If You’re Smart – You Won’t Plan on Social Security for Retirement
Posted on July 5, 2018 in Money by Nathan Cherry
Should you be counting on Social Security as part of your retirement plan?
Since Social Security first rolled out, in 1935, millions of Americans have counted on this steady stream of monthly income as part of their retirement plan. Combined with a pension or IRA distribution, Americans have become dependent on Social Security to cover the costs of ever-increasing expenses.
A new report, however, is casting doubt on whether betting on the viability of Social Security is a good bet.
A report released by Social Security’s trustees said that by 2034 both trust funds would be depleted. Additionally, the report stated that Social Security would need to dip into its trust fund this year to fully fund the program. It’s the first time since 1982 that Social Security has had to use trust fund assets.
Social Security is largely funded by the government collecting payroll taxes. These taxes are then used to pay the monthly benefit of millions of retired American workers. As the American workforce grows, and more taxes are collected, Social Security is strengthened. But if the workforce declines, and less taxes are collected, Social Security is threatened.
The most recent jobs report by the Bureau of Labor and Statistics, says that workforce participation is strong. Jobs are being created and unemployment is down. This bodes well for Social Security.
However, tax cuts passed at the end of 2017 have cut into Social Security tax revenues. And though Social Security recipients received a 2% cost of living adjustment for 2018, it is likely that smaller increases will be issued in coming years. Combine these factors with a massive shift towards retirement for Baby Boomers (10,000 people per day for the next 13 years); and it means making Social Security a major part of your retirement planning could be a bad decision.

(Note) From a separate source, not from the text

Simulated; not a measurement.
{"material": "amorphous Si₅₅H₄₅ at 2.042 g/cm³", "family": "covalent amorphous films", "design": {"base": "Si", "second": "H", "second_percent": 45, "third": null, "third_percent": 0, "fourth": null, "fourth_percent": 0, "packing": 99}, "nominal_atomic_percent": {"H": 45.0, "Si": 55.0}, "method": "One cell of this glass, which learned potentials quenched from the melt and DFT then relaxed. One cell's values scatter about the glass's. Springs hindered gas molecules from forming while it was hot, and where there is Si they also hinder any O from bonding to C or H. The density is an input. So fast a quench leaves far more dangling bonds than a real film has, and the composition may really crystallise or unmix. VASP then calculated the cells in r²SCAN+rVV10 at one k-point, without spin. A cell counts as relaxed if no force is over 0.15 eV/Å. A learned potential proposes how the ions follow a strain or a field, and directions in which it slides are pinned. That can leave one cell's modulus a fifth too high. The moduli are Voigt's averages, an upper bound. Neighbours are counted within 0.4 Å of the sum of their covalent radii but not across four-membered rings, and their means are over the atoms other than hydrogen. The mean bond length averages each kind of bond's median, and leaves out bonds to hydrogen. The formation energy is from the elements' crystals and molecules, whose runs had their own cutoff and k-meshes, with no correction. The electrons' responses are plain r²SCAN's. The spectrum is of independent electrons on a finer mesh, with the empty bands raised by HSE06's shift. The index is at 633 nm, from ε∞ in a finite field, with that spectrum's dispersion. A defect's absorption can pull a cell's index below √ε∞.", "check_against_measurements": {"summary": "Against measurements on deposited films, at their measured densities, this method's mean error, and its root-mean-square error in a change, were: Young's modulus 15% high and 31% (9 cases, and 4 with no value); index 31% high and 76% (10 cases, and 7 with no value); dielectric constant κ 4% low and 23% (13 cases, and 1 with no value). Over amorphous materials of all sorts, they were 1% high and 2% for 50 bond lengths, and 1% high and 13% for 53 coordination numbers. The index did no better than predicting no change. No formation energy or thermal conductivity was compared.", "properties": {"Young's modulus": {"bar": "missed, with an error in a change of 31%, against a bar of 22% and 143% for predicting no change", "least_change_taken_as_resolved": "37%"}, "dielectric constant κ": {"bar": "missed, with an error in a change of 23%, against a bar of 15% and 40% for predicting no change", "least_change_taken_as_resolved": "27%"}, "mean bond length": {"bar": "missed, with an error in a change of 2.7% among films, against a bar of 2% and 22% for predicting no change", "least_change_taken_as_resolved": "4%"}, "mean coordination number": {"bar": "missed, with an error in a change of 13% (15% among films), against a bar of 10% and 69% for predicting no change", "least_change_taken_as_resolved": "17%"}}, "failed": {"refractive index": "an error in a change of 76%, against a bar of 3.5% and 18% for predicting no change"}}, "atoms_in_the_cell": {"H": 66, "Si": 81}, "density_g_per_cm3": 2.042, "youngs_modulus_gpa": 66.332, "mean_coordination": 4.037, "mean_bond_length_angstrom": 2.315, "formation_energy_ev_per_atom": 0.206, "pressure_gpa": 5.825, "bulk_modulus_gpa": 51.739, "shear_modulus_gpa": 25.783, "hse06_gap_between_levels_at_gamma_ev": 0.442, "failures": ["It gave no response to a field. Its gap in r²SCAN is under 0.25 eV, which is too narrow for a finite field."], "structure_from_the_learned_potential": {"cubic_cell_side_angstrom": 12.394, "positions_angstrom": {"H": [[4.814, 5.295, 6.455], [7.55, 6.292, 10.828], [6.068, 4.864, 11.692], [6.774, 6.88, 4.366], [10.741, 3.972, 12.149], [4.164, 10.815, 2.005], [10.752, 1.567, 8.986], [2.578, 11.143, 12.338], [5.205, 3.246, 7.252], [2.219, 9.413, 3.91], [6.672, 7.03, 0.607], [6.839, 4.914, 8.295], [2.83, 8.741, 8.732], [11.598, 2.281, 5.022], [7.67, 9.586, 1.023], [2.873, 9.187, 6.44], [2.604, 11.475, 4.618], [9.077, 8.402, 3.671], [4.873, 8.954, 2.879], [1.395, 2.088, 10.506], [5.371, 9.884, 12.202], [1.524, 1.071, 8.426], [4.189, 7.282, 7.28], [6.622, 7.876, 6.55], [0.54, 11.003, 1.182], [11.925, 2.572, 7.353], [8.913, 5.613, 9.035], [1.646, 11.662, 6.897], [5.069, 5.866, 1.327], [10.169, 6.677, 2.622], [10.034, 0.833, 11.641], [1.052, 9.075, 1.939], [10.777, 8.893, 5.155], [5.205, 4.244, 9.578], [1.8, 7.594, 5.228], [10.705, 11.732, 9.763], [9.049, 7.439, 5.636], [6.451, 3.373, 5.307], [4.406, 7.582, 9.654], [6.247, 6.982, 8.851], [10.564, 10.907, 3.575], [9.412, 2.919, 10.422], [11.34, 7.27, 9.448], [11.054, 9.204, 8.046], [10.982, 8.749, 2.769], [9.415, 9.307, 6.534], [2.555, 0.761, 11.582], [9.429, 8.5, 1.297], [10.594, 10.173, 0.071], [4.305, 8.435, 0.87], [3.778, 4.415, 8.209], [11.482, 4.961, 10.289], [3.955, 11.273, 6.522], [10.439, 6.535, 7.286], [10.718, 3.913, 8.894], [6.391, 8.256, 10.89], [6.97, 3.061, 9.01], [2.144, 7.194, 7.112], [2.951, 11.264, 8.52], [0.365, 0.522, 11.946], [1.648, 1.038, 6.331], [11.413, 2.051, 10.703], [0.42, 11.712, 10.038], [9.009, 10.076, 8.536], [6.661, 5.5, 6.015], [8.552, 9.869, 11.002]], "Si": [[2.64, 2.054, 5.926], [10.716, 1.076, 5.03], [0.584, 10.764, 6.404], [5.302, 0.34, 4.092], [11.837, 7.251, 0.103], [6.604, 1.86, 9.793], [3.491, 1.739, 3.839], [10.222, 0.226, 8.684], [0.624, 11.677, 2.505], [3.313, 3.644, 12.258], [7.884, 1.901, 3.202], [8.956, 5.978, 10.478], [6.586, 8.306, 9.42], [11.046, 3.758, 7.464], [3.044, 7.215, 4.518], [10.212, 7.874, 10.215], [0.915, 4.742, 3.823], [12.22, 5.561, 6.621], [7.013, 1.997, 12.078], [2.225, 6.23, 2.632], [5.374, 0.56, 0.378], [7.889, 3.878, 0.704], [4.099, 11.286, 9.527], [5.448, 11.556, 2.157], [0.616, 10.249, 10.182], [6.524, 8.313, 5.139], [2.333, 4.178, 8.412], [6.466, 0.725, 6.026], [11.108, 2.026, 1.688], [4.697, 1.856, 7.101], [7.861, 11.181, 10.904], [7.66, 6.117, 1.233], [1.746, 5.998, 9.711], [9.806, 7.069, 1.244], [1.009, 3.752, 0.081], [7.919, 0.055, 8.982], [1.993, 1.167, 2.24], [5.647, 11.122, 11.429], [1.326, 7.789, 1.261], [7.624, 5.225, 7.089], [11.649, 8.443, 4.049], [8.729, 8.638, 8.706], [7.508, 5.655, 3.506], [11.564, 6.113, 4.461], [0.142, 9.281, 8.097], [12.131, 1.864, 11.974], [9.031, 7.046, 7.065], [2.706, 10.211, 11.183], [10.947, 11.868, 6.596], [0.125, 5.472, 11.209], [9.117, 3.736, 6.186], [4.51, 8.958, 4.322], [4.82, 4.765, 10.902], [8.198, 9.503, 4.126], [11.377, 9.313, 11.542], [1.817, 4.247, 6.053], [2.231, 2.05, 9.287], [8.724, 0.453, 12.222], [3.794, 5.24, 5.391], [9.592, 4.923, 4.199], [6.441, 3.61, 3.835], [3.265, 1.386, 0.316], [7.11, 11.259, 7.154], [4.411, 1.205, 9.299], [4.247, 3.88, 3.549], [8.688, 0.007, 2.055], [3.174, 8.243, 12.318], [9.433, 3.397, 2.385], [0.904, 7.135, 7.92], [0.638, 3.075, 2.294], [9.048, 10.621, 5.966], [5.489, 9.939, 8.196], [0.921, 10.052, 4.195], [7.443, 10.466, 2.197], [3.882, 5.023, 1.629], [9.445, 3.995, 11.441], [10.832, 12.323, 3.031], [3.704, 8.657, 7.538], [8.508, 1.688, 5.401], [3.698, 6.753, 10.655], [3.987, 11.13, 5.043]]}}, "structure_relaxed_by_dft": {"cubic_cell_side_angstrom": 12.394, "positions_angstrom": {"H": [[4.844, 5.285, 6.432], [7.543, 6.338, 10.863], [6.096, 4.864, 11.666], [6.764, 6.873, 4.309], [10.753, 4.029, 12.178], [4.113, 10.86, 1.997], [10.78, 1.515, 9.057], [2.517, 11.137, 12.341], [5.149, 3.258, 7.161], [2.212, 9.399, 3.971], [6.654, 7.072, 0.639], [6.831, 4.95, 8.294], [2.805, 8.756, 8.704], [11.592, 2.264, 5.012], [7.613, 9.56, 0.998], [2.895, 9.194, 6.395], [2.631, 11.496, 4.56], [9.078, 8.41, 3.705], [4.952, 8.961, 2.867], [1.407, 2.154, 10.479], [5.285, 9.897, 12.176], [1.606, 1.089, 8.393], [4.162, 7.262, 7.276], [6.618, 7.818, 6.558], [0.571, 10.949, 1.215], [11.938, 2.524, 7.336], [8.916, 5.68, 9.042], [1.642, 11.674, 6.972], [5.125, 5.834, 1.295], [10.173, 6.614, 2.625], [10.035, 0.832, 11.632], [1.11, 9.05, 2.014], [10.785, 8.852, 5.244], [5.185, 4.251, 9.545], [1.812, 7.564, 5.166], [10.65, 11.626, 9.775], [9.093, 7.425, 5.626], [6.464, 3.368, 5.341], [4.39, 7.595, 9.677], [6.233, 6.957, 8.826], [10.572, 10.832, 3.7], [9.441, 2.971, 10.396], [11.341, 7.296, 9.443], [11.047, 9.191, 8.016], [10.976, 8.72, 2.799], [9.404, 9.322, 6.495], [2.537, 0.737, 11.536], [9.389, 8.501, 1.345], [10.563, 10.187, 0.12], [4.293, 8.443, 0.904], [3.784, 4.514, 8.187], [11.477, 5.0, 10.284], [3.963, 11.29, 6.5], [10.452, 6.512, 7.328], [10.774, 3.877, 8.941], [6.393, 8.289, 10.865], [7.012, 3.116, 8.99], [2.132, 7.166, 7.051], [2.924, 11.266, 8.53], [0.401, 0.592, 12.009], [1.573, 1.005, 6.221], [11.405, 2.05, 10.728], [0.391, 11.735, 10.012], [8.995, 10.095, 8.504], [6.683, 5.487, 5.972], [8.561, 9.897, 10.932]], "Si": [[2.607, 2.013, 5.905], [10.718, 1.048, 5.023], [0.59, 10.777, 6.44], [5.318, 0.368, 4.061], [11.826, 7.286, 0.138], [6.621, 1.919, 9.773], [3.486, 1.741, 3.822], [10.207, 0.19, 8.727], [0.601, 11.664, 2.524], [3.331, 3.621, 12.239], [7.912, 1.885, 3.243], [8.946, 6.024, 10.499], [6.589, 8.283, 9.393], [11.071, 3.72, 7.502], [3.073, 7.198, 4.477], [10.199, 7.91, 10.187], [0.947, 4.748, 3.797], [12.232, 5.532, 6.644], [7.032, 1.999, 12.075], [2.286, 6.21, 2.585], [5.364, 0.568, 0.337], [7.915, 3.882, 0.689], [4.088, 11.285, 9.527], [5.427, 11.572, 2.129], [0.568, 10.266, 10.191], [6.523, 8.322, 5.166], [2.35, 4.212, 8.405], [6.443, 0.711, 6.028], [11.106, 1.994, 1.754], [4.668, 1.848, 7.086], [7.843, 11.196, 10.923], [7.637, 6.11, 1.211], [1.748, 6.019, 9.723], [9.786, 7.07, 1.268], [1.031, 3.793, 0.06], [7.89, 0.079, 8.989], [1.985, 1.148, 2.226], [5.612, 11.113, 11.381], [1.33, 7.781, 1.286], [7.623, 5.237, 7.081], [11.639, 8.452, 4.097], [8.721, 8.654, 8.675], [7.543, 5.642, 3.507], [11.596, 6.119, 4.481], [0.135, 9.272, 8.105], [12.111, 1.916, 12.02], [9.059, 7.037, 7.059], [2.662, 10.199, 11.184], [10.936, 11.871, 6.627], [0.108, 5.518, 11.218], [9.125, 3.722, 6.234], [4.519, 8.966, 4.295], [4.834, 4.749, 10.891], [8.187, 9.522, 4.122], [11.329, 9.336, 11.564], [1.838, 4.222, 6.044], [2.273, 2.084, 9.28], [8.744, 0.441, 12.247], [3.801, 5.229, 5.386], [9.615, 4.91, 4.237], [6.457, 3.58, 3.863], [3.237, 1.352, 0.285], [7.087, 11.26, 7.167], [4.438, 1.21, 9.303], [4.265, 3.877, 3.546], [8.691, 12.362, 2.086], [3.171, 8.244, 12.334], [9.437, 3.399, 2.403], [0.925, 7.131, 7.91], [0.642, 3.091, 2.255], [9.016, 10.648, 5.961], [5.483, 9.924, 8.193], [0.913, 10.057, 4.228], [7.401, 10.443, 2.176], [3.94, 4.99, 1.603], [9.473, 4.033, 11.434], [10.805, 12.257, 3.044], [3.699, 8.653, 7.52], [8.512, 1.674, 5.438], [3.708, 6.748, 10.678], [4.003, 11.142, 5.02]]}}, "run_times": ["melt and quenches on learned NEPs in LAMMPS, and an anneal on PET-MAD-S 1.6, 6 runs (146 to 147 atoms): 3,704 to 7,616 s each on 4 vCPUs (AMD EPYC, Intel Xeon).", "r²SCAN+rVV10 relaxation in VASP, 6 runs (146 to 147 atoms): 294 to 981 s each on 16 vCPUs (AMD EPYC, Intel Xeon).", "r²SCAN response to a field in VASP, 3 runs (146 to 147 atoms): 892 to 1,411 s each on 16 vCPUs (AMD EPYC).", "r²SCAN+rVV10 force constants in VASP, 3 runs (146 to 147 atoms): 467 to 565 s each on 16 vCPUs (AMD EPYC, Intel Xeon).", "r²SCAN+rVV10 elastic constants in VASP, 6 runs (146 to 147 atoms): 502 to 735 s each on 16 vCPUs (AMD EPYC, Intel Xeon).", "HSE06 levels in VASP, 4 runs (146 to 147 atoms): 49 to 101 s each on 16 vCPUs (AMD EPYC, Intel Xeon).", "r²SCAN optical spectrum in VASP, 4 runs (146 to 147 atoms): 211 to 523 s each on 16 vCPUs (AMD EPYC, Intel Xeon).", "r²SCAN response to a field in VASP, with no result: 54 s on 16 vCPUs (AMD EPYC)."]}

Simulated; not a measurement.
{"series": "Wet etching by water, with 3 further water molecules: Si–Si bonds of a centre with F in cages cut from silicon", "what_changes": "the site", "about": "These values are gathered from the members' own records, and the series may have further members that aren't given here. A pair of members is compared in the methods that have both. The methods disagree on it if two put it in opposite orders, each by more than any stated margin, and it's otherwise too close to tell if one is within that margin. Signs are counted likewise. A percentage is null where the mean size is within the margin. Agreement between methods doesn't show that they're right.", "quantities": [{"quantity": "the free-energy barrier at 25 °C, in kJ/mol, as the largest rise from the separate reactants, their complex or an intermediate", "methods_and_checks": ["Each cluster is a free molecule, whose name gives the bond that breaks after a dash, or as atoms 1 and 2 of its SMILES, and one step's rate isn't a film's etch rate. The functionals' values are def2-TZVPD single points by PySCF 2.15.1, in SMD water unless another continuum is named, on B3LYP-D4's structures, which a learned potential proposed, and with B3LYP-D4's vibrations. Any CCSD(T) is Psi4 1.11's DLPNO, with MP2's correction to the basis limit and ωB97M-V's solvation. The separate reactants are the cluster alone, and the etchant with its waters, each at 1 mol/L but for water, which is pure. These calculations missed their check against measurements. ωB97M-V's barriers are 14 kJ/mol (18%) off on average for molecules in water, and order 50 of 53 clearly different pairs rightly, but its differences are about as far off as the measured ones are large. Against films' etch rates it's 29 kJ/mol (31%) off for Si, Ge and their compounds, and 41 (51%) too low for metals' oxides. It orders only 25 of 35 clear pairs of films rightly, and wrongly makes nitride faster than silica in dilute HF, and Ge slower than Si in H₂O₂."], "members": [{"member": "SiF–Si at a corner of a ten-atom cage cut from silicon and capped with H, as on a (111) face", "note": "Associative. Its record lists a doubt.", "ωB97M-V": 101.6, "PBE0-D3(BJ)": 105.7, "r²SCAN-D4": 101.9, "LC-ωPBE-D3(BJ)": 117.9, "ωB97M-V in C-PCM": 113.0}, {"member": "SiF₂–Si on an edge of a ten-atom cage cut from silicon and capped with H, as on a (100) face", "note": "Associative.", "ωB97M-V": 53.6, "PBE0-D3(BJ)": 56.6, "r²SCAN-D4": 53.3, "LC-ωPBE-D3(BJ)": 70.8, "ωB97M-V in C-PCM": 70.5}, {"member": "SiF–Si across the dimer of a nine-atom cage cut from Si(100) and capped with H", "note": "Direct. Its record lists a doubt.", "ωB97M-V": 81.9, "PBE0-D3(BJ)": 86.4, "r²SCAN-D4": 80.5, "LC-ωPBE-D3(BJ)": 100.7, "ωB97M-V in C-PCM": 99.8}, {"member": "SiF–Si under the dimer of a nine-atom cage cut from Si(100) and capped with H", "note": "Direct. Its record lists a doubt.", "ωB97M-V": 95.8, "PBE0-D3(BJ)": 98.4, "r²SCAN-D4": 90.5, "LC-ωPBE-D3(BJ)": 111.3, "ωB97M-V in C-PCM": 109.5}], "agreement": {"margin": 4.0, "all methods": {"on_each_member's_sign": {"agree": 4, "disagree": 0}, "on_each_pair's_order": {"agree": 5, "disagree": 0, "too_close_to_tell": 1}}, "PBE0-D3(BJ) against ωB97M-V": {"on_each_member's_sign": {"agree": 4, "disagree": 0}, "on_each_pair's_order": {"agree": 6, "disagree": 0}, "mean_difference": 3.55, "mean_absolute_difference_as_percent_of_the_mean_size": 4.3, "mean_absolute_difference_in_changes_between_members_as_percent_of_their_mean_size": 4.3}, "r²SCAN-D4 against ωB97M-V": {"on_each_member's_sign": {"agree": 4, "disagree": 0}, "on_each_pair's_order": {"agree": 6, "disagree": 0}, "mean_difference": -1.67, "mean_absolute_difference_as_percent_of_the_mean_size": 2.2, "mean_absolute_difference_in_changes_between_members_as_percent_of_their_mean_size": 11.3}, "LC-ωPBE-D3(BJ) against ωB97M-V": {"on_each_member's_sign": {"agree": 4, "disagree": 0}, "on_each_pair's_order": {"agree": 6, "disagree": 0}, "mean_difference": 17.0, "mean_absolute_difference_as_percent_of_the_mean_size": 20.4, "mean_absolute_difference_in_changes_between_members_as_percent_of_their_mean_size": 6.8}, "ωB97M-V in C-PCM against ωB97M-V": {"on_each_member's_sign": {"agree": 4, "disagree": 0}, "on_each_pair's_order": {"agree": 5, "disagree": 0, "too_close_to_tell": 1}, "mean_difference": 15.0, "mean_absolute_difference_as_percent_of_the_mean_size": 18.0, "mean_absolute_difference_in_changes_between_members_as_percent_of_their_mean_size": 14.4}}}, {"quantity": "the path's highest free energy above the separate reactants at 25 °C, in kJ/mol", "methods_and_checks": ["Each cluster is a free molecule, whose name gives the bond that breaks after a dash, or as atoms 1 and 2 of its SMILES, and one step's rate isn't a film's etch rate. The functionals' values are def2-TZVPD single points by PySCF 2.15.1, in SMD water unless another continuum is named, on B3LYP-D4's structures, which a learned potential proposed, and with B3LYP-D4's vibrations. Any CCSD(T) is Psi4 1.11's DLPNO, with MP2's correction to the basis limit and ωB97M-V's solvation. The separate reactants are the cluster alone, and the etchant with its waters, each at 1 mol/L but for water, which is pure. These calculations missed their check against measurements. ωB97M-V's barriers are 14 kJ/mol (18%) off on average for molecules in water, and order 50 of 53 clearly different pairs rightly, but its differences are about as far off as the measured ones are large. Against films' etch rates it's 29 kJ/mol (31%) off for Si, Ge and their compounds, and 41 (51%) too low for metals' oxides. It orders only 25 of 35 clear pairs of films rightly, and wrongly makes nitride faster than silica in dilute HF, and Ge slower than Si in H₂O₂."], "members": [{"member": "SiF–Si at a corner of a ten-atom cage cut from silicon and capped with H, as on a (111) face", "ωB97M-V": 101.6, "PBE0-D3(BJ)": 105.7, "r²SCAN-D4": 101.9, "LC-ωPBE-D3(BJ)": 117.9, "ωB97M-V in C-PCM": 113.0}, {"member": "SiF₂–Si on an edge of a ten-atom cage cut from silicon and capped with H, as on a (100) face", "ωB97M-V": 53.6, "PBE0-D3(BJ)": 56.6, "r²SCAN-D4": 53.3, "LC-ωPBE-D3(BJ)": 70.8, "ωB97M-V in C-PCM": 70.5}, {"member": "SiF–Si across the dimer of a nine-atom cage cut from Si(100) and capped with H", "ωB97M-V": 81.9, "PBE0-D3(BJ)": 86.4, "r²SCAN-D4": 80.5, "LC-ωPBE-D3(BJ)": 100.7, "ωB97M-V in C-PCM": 99.8}, {"member": "SiF–Si under the dimer of a nine-atom cage cut from Si(100) and capped with H", "ωB97M-V": 95.8, "PBE0-D3(BJ)": 98.4, "r²SCAN-D4": 90.5, "LC-ωPBE-D3(BJ)": 111.3, "ωB97M-V in C-PCM": 109.5}], "agreement": {"margin": 4.0, "all methods": {"on_each_member's_sign": {"agree": 4, "disagree": 0}, "on_each_pair's_order": {"agree": 5, "disagree": 0, "too_close_to_tell": 1}}, "PBE0-D3(BJ) against ωB97M-V": {"on_each_member's_sign": {"agree": 4, "disagree": 0}, "on_each_pair's_order": {"agree": 6, "disagree": 0}, "mean_difference": 3.55, "mean_absolute_difference_as_percent_of_the_mean_size": 4.3, "mean_absolute_difference_in_changes_between_members_as_percent_of_their_mean_size": 4.3}, "r²SCAN-D4 against ωB97M-V": {"on_each_member's_sign": {"agree": 4, "disagree": 0}, "on_each_pair's_order": {"agree": 6, "disagree": 0}, "mean_difference": -1.67, "mean_absolute_difference_as_percent_of_the_mean_size": 2.2, "mean_absolute_difference_in_changes_between_members_as_percent_of_their_mean_size": 11.3}, "LC-ωPBE-D3(BJ) against ωB97M-V": {"on_each_member's_sign": {"agree": 4, "disagree": 0}, "on_each_pair's_order": {"agree": 6, "disagree": 0}, "mean_difference": 17.0, "mean_absolute_difference_as_percent_of_the_mean_size": 20.4, "mean_absolute_difference_in_changes_between_members_as_percent_of_their_mean_size": 6.8}, "ωB97M-V in C-PCM against ωB97M-V": {"on_each_member's_sign": {"agree": 4, "disagree": 0}, "on_each_pair's_order": {"agree": 5, "disagree": 0, "too_close_to_tell": 1}, "mean_difference": 15.0, "mean_absolute_difference_as_percent_of_the_mean_size": 18.0, "mean_absolute_difference_in_changes_between_members_as_percent_of_their_mean_size": 14.4}}}, {"quantity": "the free energy of the whole reaction with the neutral reagent, between separate molecules with no explicit water at 25 °C, in kJ/mol", "methods_and_checks": ["Each cluster is a free molecule, whose name gives the bond that breaks after a dash, or as atoms 1 and 2 of its SMILES, and one step's rate isn't a film's etch rate. The functionals' values are def2-TZVPD single points by PySCF 2.15.1, in SMD water unless another continuum is named, on B3LYP-D4's structures, which a learned potential proposed, and with B3LYP-D4's vibrations. Any CCSD(T) is Psi4 1.11's DLPNO, with MP2's correction to the basis limit and ωB97M-V's solvation. The separate reactants are the cluster alone, and the etchant with its waters, each at 1 mol/L but for water, which is pure.", "Against eight measured equilibria, ωB97M-V's net reactions are 28 kJ/mol (109%) too favourable for the four in which HF replaces a borate's OH, and 6 (47%) off on average for the rest."], "members": [{"member": "SiF–Si at a corner of a ten-atom cage cut from silicon and capped with H, as on a (111) face", "ωB97M-V": -60.0, "PBE0-D3(BJ)": -38.3, "r²SCAN-D4": -51.3, "LC-ωPBE-D3(BJ)": -45.9, "CCSD(T)": -49.3, "ωB97M-V in C-PCM": -61.3}, {"member": "SiF₂–Si on an edge of a ten-atom cage cut from silicon and capped with H, as on a (100) face", "ωB97M-V": -83.0, "PBE0-D3(BJ)": -61.2, "r²SCAN-D4": -75.7, "LC-ωPBE-D3(BJ)": -68.6, "CCSD(T)": -74.5, "ωB97M-V in C-PCM": -85.5}, {"member": "SiF–Si across the dimer of a nine-atom cage cut from Si(100) and capped with H", "ωB97M-V": -76.3, "PBE0-D3(BJ)": -56.8, "r²SCAN-D4": -71.5, "LC-ωPBE-D3(BJ)": -65.5, "CCSD(T)": -67.1, "ωB97M-V in C-PCM": -79.5}, {"member": "SiF–Si under the dimer of a nine-atom cage cut from Si(100) and capped with H", "ωB97M-V": -74.4, "PBE0-D3(BJ)": -53.9, "r²SCAN-D4": -68.5, "LC-ωPBE-D3(BJ)": -62.4, "CCSD(T)": -64.4, "ωB97M-V in C-PCM": -77.4}], "agreement": {"margin": 4.0, "all methods": {"on_each_member's_sign": {"agree": 4, "disagree": 0}, "on_each_pair's_order": {"agree": 4, "disagree": 0, "too_close_to_tell": 2}}, "PBE0-D3(BJ) against ωB97M-V": {"on_each_member's_sign": {"agree": 4, "disagree": 0}, "on_each_pair's_order": {"agree": 5, "disagree": 0, "too_close_to_tell": 1}, "mean_difference": 20.9, "mean_absolute_difference_as_percent_of_the_mean_size": 28.4, "mean_absolute_difference_in_changes_between_members_as_percent_of_their_mean_size": 11.4}, "r²SCAN-D4 against ωB97M-V": {"on_each_member's_sign": {"agree": 4, "disagree": 0}, "on_each_pair's_order": {"agree": 5, "disagree": 0, "too_close_to_tell": 1}, "mean_difference": 6.68, "mean_absolute_difference_as_percent_of_the_mean_size": 9.1, "mean_absolute_difference_in_changes_between_members_as_percent_of_their_mean_size": 18.5}, "LC-ωPBE-D3(BJ) against ωB97M-V": {"on_each_member's_sign": {"agree": 4, "disagree": 0}, "on_each_pair's_order": {"agree": 4, "disagree": 0, "too_close_to_tell": 2}, "mean_difference": 12.8, "mean_absolute_difference_as_percent_of_the_mean_size": 17.5, "mean_absolute_difference_in_changes_between_members_as_percent_of_their_mean_size": 18.2}, "CCSD(T) against ωB97M-V": {"on_each_member's_sign": {"agree": 4, "disagree": 0}, "on_each_pair's_order": {"agree": 5, "disagree": 0, "too_close_to_tell": 1}, "mean_difference": 9.6, "mean_absolute_difference_as_percent_of_the_mean_size": 13.1, "mean_absolute_difference_in_changes_between_members_as_percent_of_their_mean_size": 10.4}, "ωB97M-V in C-PCM against ωB97M-V": {"on_each_member's_sign": {"agree": 4, "disagree": 0}, "on_each_pair's_order": {"agree": 5, "disagree": 0, "too_close_to_tell": 1}, "mean_difference": -2.5, "mean_absolute_difference_as_percent_of_the_mean_size": 3.4, "mean_absolute_difference_in_changes_between_members_as_percent_of_their_mean_size": 8.7}}}]}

Let’s clear one thing up now. Even if the Social Security trust funds are depleted, it does not mean Social Security will end. It simply means the level of benefits issued each month will be reduced. As long as a strong American workforce exists, taxes will be paid, and Social Security will continue. The level of benefits, however, will be reduced.
How can you plan for changes to Social Security?
When I discuss Social Security with my financial planning clients I always prepare them for the worst-case scenario. If they are not currently receiving Social Security we build in less than their estimated benefit and a .5% cost of living adjustment annually. This is in keeping with reports that say if the Social Security trust funds are depleted, monthly benefits would only be approximately 78% of the estimated benefit.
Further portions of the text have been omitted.